DevOps is the backbone of modern agile software delivery and IT infrastructure and every business wants a DevOps engineer. DevOps architects and engineers design and implement streamlined software development pipelines to ensure customer-facing web apps have zero downtime and developers are able to deliver high-impact features directly to consumers at high velocity. DevOps is driving the future of information & technology and enabling the business of tomorrow. This cutting edge field merges the disciplines of software development with IT operations and DevOps engineers possess the skill sets of both worlds.
A typical technology cycle at a high level can be encompassed by the three phases Plan → Build → Run.
During the Plan stage product & development teams gather business requirements and start to design, architect and propose the software and application solutions to help solve business challenges and advance business strategy. Considerations are made regarding resources – staff, skills, technology stack – project deadlines and features that deliver value to the business.
After gathering requirements and designing the solution, teams move on to build the solution. Development teams translate ideas into code and features are developed. Then the software goes through testing and build steps where the packaged application moves on to the IT Operations team.
In the Run stage the software & application products are released into the production environment where customers directly consume the products. The Operations team ensures the product works as intended with no security flaws and with high availability and scalability.
The teams sit in different stages and there are some demarcations between development and operations teams. Their priorities and modes of working differ due to different objectives. Developers are more inclined to build new features and functionality fast to ship to customers. Operations teams focus on stability, uptime, availability and resiliency of the environment. If developers rapidly produce software but the operations teams are unable to provision the appropriate infrastructures or configure the production environments as quickly, then the new releases will have to wait for all the checks and balances.

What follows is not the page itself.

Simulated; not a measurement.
{"formula": "Ag2Al2TeS3", "space_group": "C2", "property": "Seebeck coefficient against doping and temperature", "of": {"carriers": "holes"}, "method": {"name": "Boltzmann equation at a constant relaxation time, on HSE06's bands with spin–orbit coupling, as our own script fitted them to its levels and r²SCAN's", "program": "The DFT code and BoltzTraP2 26.3.1", "known_error": "In our only tests with gaps over 1 eV in r²SCAN, on three oxides and TiCoSb, whose gaps reach 2.2 eV, it fell short of all 14 measured coefficients, typically by a third."}, "notes": ["BoltzTraP2 interpolated the bands from 498 k-points that symmetry leaves distinct, and misses further points near the edges by about 2 meV.", "Each mass is that of one parabolic band with as many holes and the same conductivity or Seebeck coefficient.", "The values without an axis are for grains of all orientations side by side. In so low a symmetry the axes are the conductivity's principal ones, which are found anew at each doping and temperature.", "While one sign of carrier conducts, the coefficient depends on how the relaxation time changes with energy, and not on its length. The second set of values has scattering in proportion to the density of states, which in doped crystals missed measurements by more, nearly always falling short, and sometimes had the wrong sign.", "Doping only moves the Fermi level in the static crystal's bands, which is crude at 10²¹ per cm³. Phonon drag and polarons are left out, and whether the crystal can be so doped or so heated isn't calculated.", "The remaining notes are on the crystal's structure and ground state.", "r²SCAN puts Cu's and Ag's filled d levels too high, so such a compound's gap is typically 0.6 to 1.1 eV too narrow, and can close."], "caution": "Some of these results are doubtful; see the notes after them.", "structure": {"cell": {"a": 12.043, "b": 5.796, "c": 6.028, "beta": 117.45}, "sites": [["Ag", "4c", 0.1412, 0, 0.8708], ["Al", "4c", 0.1313, 0.544, 0.3967], ["Te", "2a", 0, 0.3008, 0], ["S", "2b", 0, 0.7446, 0.5], ["S", "4c", 0.2496, 0.2874, 0.6989]], "relaxed_in": "r²SCAN", "starting_structure": "a calculated one from the Open Quantum Materials Database"}, "values": {"net_doping_per_cm3": [1e+18, 1e+19, 1e+20, 1e+21], "seebeck_coefficient_microvolt_per_K": {"300 K": [715, 517, 322, 141], "600 K": [782, 584, 386, 188], "900 K": [809, 611, 412, 213]}, "seebeck_coefficient_with_scattering_by_density_of_states_microvolt_per_K": {"300 K": [590, 394, 209, 81], "600 K": [730, 532, 337, 162], "900 K": [797, 599, 402, 215]}, "seebeck_coefficient_by_axis_microvolt_per_K": {"best conducting": {"300 K": [705, 507, 312, 130], "600 K": [772, 574, 376, 178], "900 K": [797, 598, 400, 200]}, "second": {"300 K": [717, 519, 325, 148], "600 K": [787, 589, 390, 193], "900 K": [815, 616, 418, 218]}, "third": {"300 K": [733, 535, 339, 154], "600 K": [794, 596, 397, 199], "900 K": [823, 625, 426, 227]}}, "conductivity_over_relaxation_time_1e18_per_ohm_m_s": {"300 K": [0.012, 0.12, 1.2, 10], "600 K": [0.0082, 0.082, 0.81, 7.3], "900 K": [0.0063, 0.063, 0.62, 5.8]}, "conductivity_over_relaxation_time_by_axis_1e18_per_ohm_m_s": {"best conducting": {"300 K": [0.018, 0.18, 1.8, 14], "600 K": [0.011, 0.11, 1.1, 9.6], "900 K": [0.008, 0.08, 0.79, 7.2]}, "second": {"300 K": [0.011, 0.11, 1.1, 9.0], "600 K": [0.0075, 0.075, 0.74, 6.8], "900 K": [0.0059, 0.059, 0.59, 5.5]}, "third": {"300 K": [0.0082, 0.082, 0.81, 7.3], "600 K": [0.0061, 0.061, 0.61, 5.6], "900 K": [0.005, 0.049, 0.49, 4.6]}}, "fermi_level_below_the_valence_band_top_eV": {"300 K": [-0.14, -0.08, -0.02, 0.05], "600 K": [-0.36, -0.24, -0.12, 0.01], "900 K": [-0.59, -0.41, -0.23, -0.04]}, "conductivity_mass_in_electron_masses": {"300 K": [2.3, 2.3, 2.3, 2.8], "600 K": [3.4, 3.4, 3.5, 3.8], "900 K": [4.5, 4.5, 4.5, 4.9]}, "seebeck_mass_in_electron_masses": {"300 K": [5.6, 5.6, 5.6, 5.6], "600 K": [4.7, 4.7, 4.6, 4.3], "900 K": [3.8, 3.8, 3.8, 3.6]}, "highest_power_factor_over_relaxation_time_1e10_W_per_m_K2_s": {"300 K": 21, "600 K": 26, "900 K": 26}, "doping_at_that_power_factor_per_cm3": {"300 K": 7e+20, "600 K": 1e+21, "900 K": 1e+21}, "seebeck_coefficient_at_that_power_factor_microvolt_per_K": {"300 K": 169, "600 K": 191, "900 K": 213}, "gap_of_these_bands_eV": 2.52}, "ground_state": {"method": "r²SCAN", "program": "dft", "energy_above_hull_meV_per_atom": 49, "magnetic_order": "none"}, "notes_on_the_results": {"notes": ["The bands are r²SCAN's, corrected by a fit to HSE06's own levels at 52 k-points. Near the edges the fit misses a point that is left out of it by about 3 meV, on average.", "The bands have a gap of 2.52 eV, against a gap of 2.01 eV in r²SCAN with spin–orbit coupling.", "Within 0.3 eV of their top, the valence bands have maxima at a point near k = (0.75, 0, −0.38) (2 valleys, in one spin–orbit branch), at a point near k = (0.64, 0, 0.35) (2 valleys, in one spin–orbit branch, 0.02 eV lower), at a point near k = (0.33, 0.33, 0.26) (4 valleys, in one spin–orbit branch, 0.03 eV lower), at the zone-boundary point k = (0.5, 0.5, −0.5) (2 valleys, in one spin–orbit branch, 0.04 eV lower) and further off at other points. Here k is in the reciprocal axes of the conventional cell. Valleys with a barrier of under 15 meV between them count as one. Where the coupling parts the spins, a valley that is named for a point may lie beside it.", "The highest power factor is sought among the dopings of 10¹⁷ to 10²¹ per cm³ that give the coefficient the carriers' own sign, and leave the Fermi level within 0.5 eV of the gap. At 900 K it is still rising at one of those limits."]}, "run_times": {"this_property": ["r²SCAN+SOC single point with band energies, 7 runs (8 atoms, 60 k-points): from 12 s (bands at 10 k-points) to 2.8 min (bands at 150 k-points) on 16 vCPUs, summing to 5.2 min.", "Gaussian-process model of a hybrid's correction to the bands, 3 runs: 3 to 4 s each on 4 vCPUs (Intel Xeon), summing to 11 s.", "HSE06+SOC single point with band energies, 2 runs (8 atoms, 3×3×3 k-mesh, light settings): 2.3 min (bands at 19 k-points) and 3.3 min (bands at 23 k-points) on 16 vCPUs (AMD EPYC).", "BoltzTraP2, band interpolation and Boltzmann transport (8 atoms, 12 bands, 498 irreducible k-points): 7 s on 4 vCPUs (Intel Xeon).", "BoltzTraP2, band interpolation and search for valleys (8 atoms, 12 bands, 498 irreducible k-points): 4 s on 4 vCPUs (Intel Xeon).", "Together these used 2.9 vCPU-hours."]}}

DevOps is a collection of approaches, practices and tools helping to resolve these challenges. It helps foster greater integration and collaboration across teams and the software lifecycle. Development and operations’ goals and objectives merge, product responsibilities and accountabilities fall on both teams and there’s a shared vision across teams. It’s not just about the tools or technologies but also about the people and the process.
DevOps engineers help architect software delivery pipelines to lower the barriers between application development and software delivery into production. They do this by leveraging DevOps tools and technologies emphasizing modern cloud technology stacks, microservices architecture and automation.
As organizations mature in their modern tech stack, they will also embrace pillars of DevOps such as cloud, automation and microservices. Done right, organizations can maximize the benefits of DevOps and gain a competitive edge in their business.